Mesa CI and the power of pre-merge testing

Deborah Brouwer
October 08, 2024

Share this post:

Reading time:

Mesa is an open source 3D graphics library that implements a wide range of APIs including OpenGL, OpenGL ES, Vulkan, OpenCL, and hardware-acceleration interfaces like VDPAU and VA-API. It provides hardware drivers for many vendors: AMD, ARM, Broadcom, Imagination, Intel, Qualcomm, NVIDIA, and Vivante/VeriSilicon. It supports layered drivers to run APIs on top of other APIs and in virtualized environments. With software drivers like Lavapipe and LLVMpipe, it can run graphics on CPUs without dedicated GPU hardware.

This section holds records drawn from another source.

Simulation summary

formula; space group; case; method; result
HfNb2N3; P2/m; at 5 GPa; r²SCAN; "longest Hf–neighbour distance in the first coordination sphere 2.229 Å; volumetric change -1.581 %"
Pb3HfNb2O9; Cmmm, #65; -; r²SCAN; longest Hf–neighbour distance in the first coordination sphere 2.068 Å
Hf3VO8; C2/m, #12; [010] axis strained uniaxially by +3%; PBEsol; "longest Hf–neighbour distance in the first coordination sphere 2.130 Å; mean transverse normal strain -1.025 %"
polar orthorhombic HfO2; Pca2_1, #29; -; PBE; longest Hf–neighbour distance in the first coordination sphere 2.266 Å
Hf5N5O2; C2/m, #12; (001) biaxial strain, ε = +0.8%; PBE; "longest Hf–neighbour distance in the first coordination sphere 2.374 Å; perpendicular strain ε⊥ along the (001) normal -0.554 %"
ordered Hf3Ta0.5Nb0.5C4; C2/m, #12; (001) biaxial strain, ε = -4.5%; r²SCAN; "longest Hf–neighbour distance in the first coordination sphere 2.294 Å; perpendicular strain ε⊥ along the (001) normal 2.484 %"
Ti2HfCN2; Imm2, #44; [100] axis strained uniaxially by -0.5%; PBEsol; "longest Hf–neighbour distance in the first coordination sphere 2.218 Å; mean transverse normal strain 0.110 %"
ordered Hf0.5Ti0.5Se2; Cmmm, #65; [100] axis strained uniaxially by +3%; r²SCAN; "longest Hf–neighbour distance in the first coordination sphere 2.801 Å; mean transverse normal strain -0.434 %"
HfTi2NbSi8; Amm2; +1.5% biaxial strain in the (001) plane; PBEsol; "longest Hf–neighbour distance in the first coordination sphere 2.881 Å; perpendicular strain ε⊥ along the (001) normal -1.148 %"
HfGeSi2O8; Imm2, #44; pressurized to 5 GPa; PBEsol; "longest Hf–neighbour distance in the first coordination sphere 2.034 Å; volumetric change -1.959 %"
Hf3WO8; Cmmm, #65; -; PBE; longest Hf–neighbour distance in the first coordination sphere 2.121 Å
PbHf3Se8; Cmmm, #65; -; PBEsol; longest Hf–neighbour distance in the first coordination sphere 2.727 Å
HfW2TiO8; Cmmm; -0.5% uniaxial strain along [001]; r²SCAN; "longest Hf–neighbour distance in the first coordination sphere 2.140 Å; mean transverse normal strain 0.158 %"
Hf2Ti7; Amm2, #38; -; LDA; longest Hf–neighbour distance in the first coordination sphere 3.071 Å
HfVNb2N4; P2/m, #10; (100) biaxial strain, ε = -1.6%; LDA; "longest Hf–neighbour distance in the first coordination sphere 2.159 Å; perpendicular strain ε⊥ along the (100) normal 1.813 %"
ordered Hf0.5Ti0.5Si; Pmc2_1, #26; [100] axis strained uniaxially by +2.4%; PBEsol; "longest Hf–neighbour distance in the first coordination sphere 2.818 Å; mean transverse normal strain -0.668 %"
First-principles data

When AlHf7Ge15AsO48 in No. 1 (spin-restricted) is calculated with r2SCAN, the crystal density is 5.40 g/cm^3 and the cohesive energy (E_coh) is 5.73 eV/atom. We ran r2SCAN on Ni3IrSe8 in No. 148 and found that its maximum atomic magnetic moment μ_max is 1.04 μB, its saturation magnetization is 0.00 T, its absolute spin polarisation at the Fermi level is 0.00 % and its energy of the lowest non-ferromagnetic order relative to the ferromagnetic state is -100 meV per magnetic atom. When Sr3Ti4O11 in No. 65 is calculated with HSE06, the computed direct band gap is 3.46 eV. When Lu7HfW11SbO48 in No. 1 is calculated with r2SCAN, the V/N is 19.9 Å^3/atom. When Cu3Pa7O19 in P63/m is calculated with r2SCAN, the crystal density is 8.00 g/cm^3, the energy relative to competing phases is 39 meV atom⁻¹ and the cohesive energy (E_coh) is 7.10 eV/atom. When a neutral vacancy on the Te sublattice (V_{Te}) in chalcopyrite LiInTe2 is calculated with r²SCAN+rVV10, the net magnetic moment of the vacancy supercell relative to the pristine supercell is 0.00 μB. When ScGeH3CO3 in No. 148 is calculated with r²SCAN+D4, the V/N is 13.0 Å^3/atom. We ran r2SCAN on MnPtB in No. 63 and found that its maximum atomic magnetic moment μ_max is 3.40 μB, its saturation magnetization is 0.00 T, its absolute spin polarisation at the Fermi level is 0.00 % and its energy of the lowest non-ferromagnetic order relative to the ferromagnetic state is -32 meV per magnetic atom. We ran r2SCAN on LiBa3Cu5Ag in No. 11 and found that its incompressibility is 29 GPa. When Sc2AuIn in No. 123 is calculated with r2SCAN, the magnetic moment is 0.00 μB per atom. When AlF4 in No. 141 is calculated with r2SCAN, the self-trapped hole (STH) binding energy is 0.88 eV and the hole polaron level depth (ε_pol − E_VBM) is 1.87 eV. When BaLa2W6Si6C3 in No. 123 is calculated with r2SCAN, the γ (most stable face and termination) is 0.15 J/m2 and the work function of the most stable termination of the lowest-energy surface is 2.23 eV.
DFT results

crystal, system, method, formed Si-Si bond length in the final state (FS) [Å], "Cl–Si distance for the bond formed in the reaction, in the product [Å]"
"H-covered Si(001)-(2×1) with rebonded SB step edges, apart from the reacting sites", "reaction SiH3Cl(g) → SiH3* + Cl* (dissociative adsorption) at two neighbouring rebonded atoms at a step's foot (bare Si and bare Si), 4.73 nm² slab cell", r2SCAN+rVV10, 2.34, 2.09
Computed values

At the r2SCAN+rVV10 level, Pb adatom on a free-standing 1T-ZrS2 monolayer with a nearest-neighbour S divacancy across the layer, one vacancy in the top and one in the bottom face (at the transition state for passing through) (remark: the spin state depends on the k-mesh) shows a Hirshfeld magnetic moment of Pb of 0.00 Bohr magnetons and a M_tot of 2 Bohr magnetons.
Simulation summary

vdW-DF predicts that TiNbCN in R3m (using the CrNbCN cell parameters) has a density of states within about 0.2 eV of the Fermi level of 0.376 states/eV per atom.

PBE predicts that TaHfN2 in Imm2 has a formation energy of -1.2 eV per atom.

Computed values

Compound  Space group  Case  Theory  Remark  Result  lab value
ordered In<sub>0.5</sub>Al<sub>0.25</sub>Ga<sub>0.25</sub>Se  P1, No. 1  -1.6% biaxial strain in the (010) plane  DFT (PBEsol)  -  lattice parameter a 6.068 Å; lattice constant b 6.287 Å; c lattice constant 6.733 Å; calculated density 5.269 g/cm^3; mean nearest-neighbour (NN) spacing 2.557 Å; min. Al–1NN distance 2.401 Å  -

Not only is Mesa large and complex, but development happens very quickly. Stable versions with bug fixes are released about every two weeks and development versions are released every three months with thousands of new commits. Mandatory and reliable pre-merge testing is essential to Mesa’s rapid development model. Its continuous integration (CI) system has been so successful that it now provides scripts and setup for DRM-CI to carry out pre-merge testing for the DRM subsystem of the Linux kernel.

So, what do we mean by pre-merge testing? Mesa developers work in parallel in their own forks of the Mesa repository hosted by Freedesktop. Once a change is ready for community review, a developer opens a merge request against the main branch of Mesa. The affected codeowners will discuss, acknowledge, and/or review the changes. Then, after the review is complete, anyone with a "Developer" or higher role in the project can initiate a merge by assigning the merge request to Mesa's marge-bot.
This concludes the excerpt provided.